Michigan’s Department of Insurance and Financial Services (DIFS) will run on a $79.4mn budget in the 2025-2026 fiscal year, according to an Oct. 2 analysis of the state’s omnibus appropriation bill.

The figure represents a $785,000 funding bump, a pivot from earlier drafts that carved millions out of the department’s spending.

The bill layers in $330,000 for attorney general services, citing heavier civil and criminal caseloads tied to regulator referrals. Lawmakers also approved a $995,000 economic adjustment.

Two one-off items were stripped out: $500,000 that previously funded an auto insurance study and a consumer outreach campaign.

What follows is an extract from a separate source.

- Ta2Nb3V2C5 (space group Pnma), (010) face: an ML model of the study of adsorption in HSE06 (starting from r2SCAN's structures) DFT-HSE06 adsorption energy of atomic hydrogen -0.85 eV
- amorphous SiO2/HfO2 with an oxide layer of 75% Mg and 25% Li: ML-r²SCAN (remark: a learned potential made the glass; this method failed a lab check; the HfO2 is largely crystalline) threshold voltage shift -0.532 V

# Values estimated by a neural network for real and hypothetical materials (not first-principles results)

Compound  Functional  Remark  Effective work function [eV]
a-Al2O3/crystalline Si interface, with 7 interfacial O atoms per nm²  ML-r2SCAN  a learned potential made the glass; this method failed a lab check  3.99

This climb-down from steep cuts follows months of negotiation. The House’s first plan would have stripped $5.2mn from the regulator, a move DIFS Director Anita Fox warned would “undermine” the agency’s mission. Senate leadership floated a milder $569,800 reduction, while the governor pitched a $1.6mn increase.

House Republicans framed their budget as a 3.7% pullback in spending compared with the current year. That position eventually gave way, leaving DIFS with more cash, not less.

The department’s financial base barely touches general fund dollars. Nearly all of its budget—98% in 2024-2025—came from fees and fines, a trend consistent across recent cycles.

Which means lawmakers can debate cuts all they want, but the regulator’s funding stream is tied far more to the industries it polices than to tax revenues.